- Your assignment -
Each line containing the word "projected" must be copied from the material below.

++++ Data to examine ++++

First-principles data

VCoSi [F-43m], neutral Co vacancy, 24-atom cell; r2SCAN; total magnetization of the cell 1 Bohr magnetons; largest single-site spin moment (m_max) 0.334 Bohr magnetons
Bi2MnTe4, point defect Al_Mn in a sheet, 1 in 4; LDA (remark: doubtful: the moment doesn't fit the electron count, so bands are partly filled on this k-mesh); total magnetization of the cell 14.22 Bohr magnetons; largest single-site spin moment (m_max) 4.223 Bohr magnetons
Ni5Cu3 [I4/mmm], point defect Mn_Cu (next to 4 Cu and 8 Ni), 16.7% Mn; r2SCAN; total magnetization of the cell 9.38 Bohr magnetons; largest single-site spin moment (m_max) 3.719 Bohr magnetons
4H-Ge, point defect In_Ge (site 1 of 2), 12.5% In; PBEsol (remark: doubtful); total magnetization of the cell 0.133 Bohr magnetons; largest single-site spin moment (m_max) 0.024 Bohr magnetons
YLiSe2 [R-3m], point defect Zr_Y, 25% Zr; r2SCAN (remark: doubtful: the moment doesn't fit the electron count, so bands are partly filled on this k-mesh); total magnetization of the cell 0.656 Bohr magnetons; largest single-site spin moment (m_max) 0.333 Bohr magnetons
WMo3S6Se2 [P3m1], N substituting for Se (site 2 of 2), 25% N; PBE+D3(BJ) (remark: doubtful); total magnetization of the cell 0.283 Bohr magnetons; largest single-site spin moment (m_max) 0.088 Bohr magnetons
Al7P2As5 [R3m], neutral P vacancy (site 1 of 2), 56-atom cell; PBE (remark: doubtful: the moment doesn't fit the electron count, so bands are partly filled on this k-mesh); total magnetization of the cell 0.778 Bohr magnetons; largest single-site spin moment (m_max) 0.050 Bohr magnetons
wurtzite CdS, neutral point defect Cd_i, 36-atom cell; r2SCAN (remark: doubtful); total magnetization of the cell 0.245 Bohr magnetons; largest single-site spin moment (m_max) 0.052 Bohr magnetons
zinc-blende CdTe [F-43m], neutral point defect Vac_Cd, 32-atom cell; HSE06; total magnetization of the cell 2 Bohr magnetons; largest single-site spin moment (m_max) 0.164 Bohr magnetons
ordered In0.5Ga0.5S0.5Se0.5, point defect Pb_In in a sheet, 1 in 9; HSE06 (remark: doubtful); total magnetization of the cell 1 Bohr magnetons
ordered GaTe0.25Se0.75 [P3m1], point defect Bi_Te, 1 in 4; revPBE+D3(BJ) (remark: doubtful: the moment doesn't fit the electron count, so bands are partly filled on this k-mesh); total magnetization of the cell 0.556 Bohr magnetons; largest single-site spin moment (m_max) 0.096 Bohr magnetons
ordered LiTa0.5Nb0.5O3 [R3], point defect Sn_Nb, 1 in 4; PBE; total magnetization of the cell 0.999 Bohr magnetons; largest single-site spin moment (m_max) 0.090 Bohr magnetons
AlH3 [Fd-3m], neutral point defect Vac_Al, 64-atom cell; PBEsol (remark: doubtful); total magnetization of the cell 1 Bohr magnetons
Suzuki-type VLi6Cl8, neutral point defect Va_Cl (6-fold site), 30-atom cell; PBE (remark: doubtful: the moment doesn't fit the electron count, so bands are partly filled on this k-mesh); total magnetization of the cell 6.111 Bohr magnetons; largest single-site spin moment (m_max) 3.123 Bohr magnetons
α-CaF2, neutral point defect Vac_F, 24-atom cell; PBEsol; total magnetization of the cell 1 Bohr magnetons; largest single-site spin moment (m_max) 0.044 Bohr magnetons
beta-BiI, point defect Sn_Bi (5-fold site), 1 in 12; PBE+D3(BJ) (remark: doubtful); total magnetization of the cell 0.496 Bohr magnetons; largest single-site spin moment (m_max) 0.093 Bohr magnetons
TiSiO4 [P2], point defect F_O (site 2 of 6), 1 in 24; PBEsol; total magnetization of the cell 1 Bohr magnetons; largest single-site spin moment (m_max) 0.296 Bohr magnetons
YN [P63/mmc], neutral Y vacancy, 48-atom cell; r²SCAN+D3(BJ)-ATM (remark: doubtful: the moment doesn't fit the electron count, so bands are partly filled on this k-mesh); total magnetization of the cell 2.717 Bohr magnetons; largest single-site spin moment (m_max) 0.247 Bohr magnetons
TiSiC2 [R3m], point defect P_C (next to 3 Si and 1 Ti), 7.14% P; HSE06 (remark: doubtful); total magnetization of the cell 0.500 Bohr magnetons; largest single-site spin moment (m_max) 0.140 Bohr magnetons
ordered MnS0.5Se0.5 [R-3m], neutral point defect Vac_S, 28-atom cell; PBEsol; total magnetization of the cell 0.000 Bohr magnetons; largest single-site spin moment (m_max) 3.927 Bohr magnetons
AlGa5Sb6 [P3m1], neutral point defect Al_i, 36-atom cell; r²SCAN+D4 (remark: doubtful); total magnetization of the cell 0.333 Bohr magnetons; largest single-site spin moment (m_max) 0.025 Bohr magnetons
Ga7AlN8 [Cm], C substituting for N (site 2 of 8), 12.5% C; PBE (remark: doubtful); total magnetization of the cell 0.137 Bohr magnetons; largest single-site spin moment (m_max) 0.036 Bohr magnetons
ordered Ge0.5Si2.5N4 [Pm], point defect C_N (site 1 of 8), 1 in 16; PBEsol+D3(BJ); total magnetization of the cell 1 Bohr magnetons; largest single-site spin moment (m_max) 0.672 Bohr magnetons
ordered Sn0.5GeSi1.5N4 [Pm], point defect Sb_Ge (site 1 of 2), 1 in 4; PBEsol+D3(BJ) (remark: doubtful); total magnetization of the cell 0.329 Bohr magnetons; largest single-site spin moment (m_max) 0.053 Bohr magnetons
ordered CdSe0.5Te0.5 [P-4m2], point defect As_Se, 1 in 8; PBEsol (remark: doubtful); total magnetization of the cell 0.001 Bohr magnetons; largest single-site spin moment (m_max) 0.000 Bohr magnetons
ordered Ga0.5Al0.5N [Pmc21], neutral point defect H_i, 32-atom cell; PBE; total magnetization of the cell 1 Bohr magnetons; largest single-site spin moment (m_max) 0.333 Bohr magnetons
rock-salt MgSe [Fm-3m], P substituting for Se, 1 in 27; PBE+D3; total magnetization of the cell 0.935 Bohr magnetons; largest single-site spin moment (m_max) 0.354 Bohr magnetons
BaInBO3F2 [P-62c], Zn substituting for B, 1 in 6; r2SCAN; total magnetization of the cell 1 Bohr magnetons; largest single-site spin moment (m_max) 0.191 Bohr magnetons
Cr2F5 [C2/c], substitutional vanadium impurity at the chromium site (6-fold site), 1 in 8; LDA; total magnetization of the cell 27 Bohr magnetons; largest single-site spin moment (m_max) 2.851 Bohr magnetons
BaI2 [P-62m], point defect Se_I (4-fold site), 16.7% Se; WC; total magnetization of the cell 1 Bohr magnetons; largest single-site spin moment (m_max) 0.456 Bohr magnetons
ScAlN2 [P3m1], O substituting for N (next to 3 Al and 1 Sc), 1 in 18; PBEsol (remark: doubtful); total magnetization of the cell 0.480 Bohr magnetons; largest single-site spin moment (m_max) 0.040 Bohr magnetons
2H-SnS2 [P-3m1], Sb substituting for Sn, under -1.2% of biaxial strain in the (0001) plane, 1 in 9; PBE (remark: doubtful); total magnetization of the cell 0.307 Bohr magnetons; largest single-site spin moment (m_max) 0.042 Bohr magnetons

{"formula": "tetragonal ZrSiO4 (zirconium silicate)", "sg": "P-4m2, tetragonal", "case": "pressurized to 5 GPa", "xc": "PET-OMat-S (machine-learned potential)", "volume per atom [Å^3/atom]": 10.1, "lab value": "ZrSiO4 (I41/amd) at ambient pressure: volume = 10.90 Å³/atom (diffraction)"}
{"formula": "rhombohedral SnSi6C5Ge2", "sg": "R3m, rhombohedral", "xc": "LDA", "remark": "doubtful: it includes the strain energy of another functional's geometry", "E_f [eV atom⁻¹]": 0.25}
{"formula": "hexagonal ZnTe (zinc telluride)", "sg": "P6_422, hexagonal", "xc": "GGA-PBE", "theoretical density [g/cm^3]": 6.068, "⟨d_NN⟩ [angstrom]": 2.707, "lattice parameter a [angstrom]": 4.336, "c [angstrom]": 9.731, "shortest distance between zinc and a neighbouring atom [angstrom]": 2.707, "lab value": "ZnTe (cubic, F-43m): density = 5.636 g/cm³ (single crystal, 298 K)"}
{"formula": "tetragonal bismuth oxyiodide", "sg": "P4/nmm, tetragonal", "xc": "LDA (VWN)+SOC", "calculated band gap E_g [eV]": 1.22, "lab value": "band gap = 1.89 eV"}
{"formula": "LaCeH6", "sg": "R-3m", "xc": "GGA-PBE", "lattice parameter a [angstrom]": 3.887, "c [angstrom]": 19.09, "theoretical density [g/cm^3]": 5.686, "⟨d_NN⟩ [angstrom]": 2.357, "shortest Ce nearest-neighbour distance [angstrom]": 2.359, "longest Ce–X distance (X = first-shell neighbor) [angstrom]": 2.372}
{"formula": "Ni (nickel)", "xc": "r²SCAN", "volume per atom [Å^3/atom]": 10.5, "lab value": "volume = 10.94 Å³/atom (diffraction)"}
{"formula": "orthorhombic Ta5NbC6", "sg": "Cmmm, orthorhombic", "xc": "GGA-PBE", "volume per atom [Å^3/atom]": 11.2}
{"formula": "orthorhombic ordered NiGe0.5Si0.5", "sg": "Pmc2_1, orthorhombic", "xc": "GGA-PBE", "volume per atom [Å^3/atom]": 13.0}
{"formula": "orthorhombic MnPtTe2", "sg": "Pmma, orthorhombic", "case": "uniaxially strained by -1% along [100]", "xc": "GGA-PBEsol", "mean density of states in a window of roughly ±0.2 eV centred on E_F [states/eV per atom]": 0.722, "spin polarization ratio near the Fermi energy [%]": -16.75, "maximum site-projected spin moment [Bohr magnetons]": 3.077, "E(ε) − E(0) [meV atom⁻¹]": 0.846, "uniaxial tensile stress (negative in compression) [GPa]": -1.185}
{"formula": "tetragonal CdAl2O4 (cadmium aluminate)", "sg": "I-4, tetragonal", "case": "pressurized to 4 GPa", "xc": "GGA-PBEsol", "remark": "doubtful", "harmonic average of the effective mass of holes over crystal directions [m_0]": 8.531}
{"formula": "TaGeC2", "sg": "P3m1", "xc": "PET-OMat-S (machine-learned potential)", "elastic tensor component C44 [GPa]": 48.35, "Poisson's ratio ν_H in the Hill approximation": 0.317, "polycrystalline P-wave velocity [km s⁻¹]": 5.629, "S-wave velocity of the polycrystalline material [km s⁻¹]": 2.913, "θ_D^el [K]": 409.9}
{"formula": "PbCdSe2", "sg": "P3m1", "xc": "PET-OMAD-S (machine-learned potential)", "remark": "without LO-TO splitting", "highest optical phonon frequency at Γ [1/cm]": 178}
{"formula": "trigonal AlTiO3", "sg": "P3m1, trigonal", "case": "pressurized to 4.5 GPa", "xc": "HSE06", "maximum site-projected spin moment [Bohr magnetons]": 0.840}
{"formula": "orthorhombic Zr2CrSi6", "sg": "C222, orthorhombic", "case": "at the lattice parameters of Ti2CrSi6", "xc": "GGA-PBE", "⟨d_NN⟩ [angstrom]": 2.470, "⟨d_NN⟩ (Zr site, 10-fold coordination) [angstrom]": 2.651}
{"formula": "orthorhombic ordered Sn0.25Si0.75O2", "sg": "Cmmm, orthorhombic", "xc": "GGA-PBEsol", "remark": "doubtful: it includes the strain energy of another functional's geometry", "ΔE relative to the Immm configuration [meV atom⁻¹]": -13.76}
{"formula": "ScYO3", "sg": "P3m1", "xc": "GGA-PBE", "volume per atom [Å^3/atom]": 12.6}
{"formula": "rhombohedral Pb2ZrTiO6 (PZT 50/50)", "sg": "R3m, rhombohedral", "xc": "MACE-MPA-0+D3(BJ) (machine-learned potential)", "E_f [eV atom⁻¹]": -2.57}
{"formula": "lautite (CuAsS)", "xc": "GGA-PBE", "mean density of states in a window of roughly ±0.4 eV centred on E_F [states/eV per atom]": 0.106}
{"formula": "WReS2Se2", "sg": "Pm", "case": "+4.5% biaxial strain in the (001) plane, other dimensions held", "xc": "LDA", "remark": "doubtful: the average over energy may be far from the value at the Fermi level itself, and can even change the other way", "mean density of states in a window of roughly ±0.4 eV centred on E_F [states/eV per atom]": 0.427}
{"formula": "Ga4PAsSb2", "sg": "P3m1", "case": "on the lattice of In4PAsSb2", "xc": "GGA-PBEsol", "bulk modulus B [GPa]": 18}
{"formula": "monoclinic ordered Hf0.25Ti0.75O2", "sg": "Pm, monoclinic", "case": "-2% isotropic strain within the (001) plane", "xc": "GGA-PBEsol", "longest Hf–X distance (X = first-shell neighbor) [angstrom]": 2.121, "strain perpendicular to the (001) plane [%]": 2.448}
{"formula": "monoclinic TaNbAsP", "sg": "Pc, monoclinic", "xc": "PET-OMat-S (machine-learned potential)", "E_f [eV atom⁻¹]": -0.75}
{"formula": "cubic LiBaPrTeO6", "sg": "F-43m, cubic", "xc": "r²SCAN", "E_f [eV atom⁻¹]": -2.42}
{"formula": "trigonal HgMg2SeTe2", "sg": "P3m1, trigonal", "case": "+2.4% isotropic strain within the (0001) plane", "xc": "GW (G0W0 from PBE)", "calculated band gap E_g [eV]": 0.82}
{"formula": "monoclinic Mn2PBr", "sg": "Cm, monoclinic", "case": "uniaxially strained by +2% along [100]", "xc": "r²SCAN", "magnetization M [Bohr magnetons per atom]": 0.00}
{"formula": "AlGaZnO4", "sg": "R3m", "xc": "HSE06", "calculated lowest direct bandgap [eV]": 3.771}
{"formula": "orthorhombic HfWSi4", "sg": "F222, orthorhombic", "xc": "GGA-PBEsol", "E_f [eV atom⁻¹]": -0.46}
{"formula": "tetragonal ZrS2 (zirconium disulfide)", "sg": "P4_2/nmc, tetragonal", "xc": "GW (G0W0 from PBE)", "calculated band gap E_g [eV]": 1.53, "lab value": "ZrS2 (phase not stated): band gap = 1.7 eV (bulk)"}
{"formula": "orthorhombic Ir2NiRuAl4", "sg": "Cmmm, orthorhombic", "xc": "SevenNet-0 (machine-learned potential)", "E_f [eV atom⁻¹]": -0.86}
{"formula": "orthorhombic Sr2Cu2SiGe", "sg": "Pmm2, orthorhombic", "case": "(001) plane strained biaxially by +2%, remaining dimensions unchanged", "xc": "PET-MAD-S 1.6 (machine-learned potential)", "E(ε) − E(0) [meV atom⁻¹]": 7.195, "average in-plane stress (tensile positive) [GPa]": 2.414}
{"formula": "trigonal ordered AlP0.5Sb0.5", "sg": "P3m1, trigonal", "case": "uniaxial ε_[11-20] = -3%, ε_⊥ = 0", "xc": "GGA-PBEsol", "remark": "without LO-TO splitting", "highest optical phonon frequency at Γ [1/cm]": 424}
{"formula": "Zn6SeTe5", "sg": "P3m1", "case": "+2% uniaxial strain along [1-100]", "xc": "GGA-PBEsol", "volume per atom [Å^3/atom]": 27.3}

++++

- Solution to this problem -
{"formula": "orthorhombic MnPtTe2", "sg": "Pmma, orthorhombic", "case": "uniaxially strained by -1% along [100]", "xc": "GGA-PBEsol", "mean density of states in a window of roughly ±0.2 eV centred on E_F [states/eV per atom]": 0.722, "spin polarization ratio near the Fermi energy [%]": -16.75, "maximum site-projected spin moment [Bohr magnetons]": 3.077, "E(ε) − E(0) [meV atom⁻¹]": 0.846, "uniaxial tensile stress (negative in compression) [GPa]": -1.185}
{"formula": "trigonal AlTiO3", "sg": "P3m1, trigonal", "case": "pressurized to 4.5 GPa", "xc": "HSE06", "maximum site-projected spin moment [Bohr magnetons]": 0.840}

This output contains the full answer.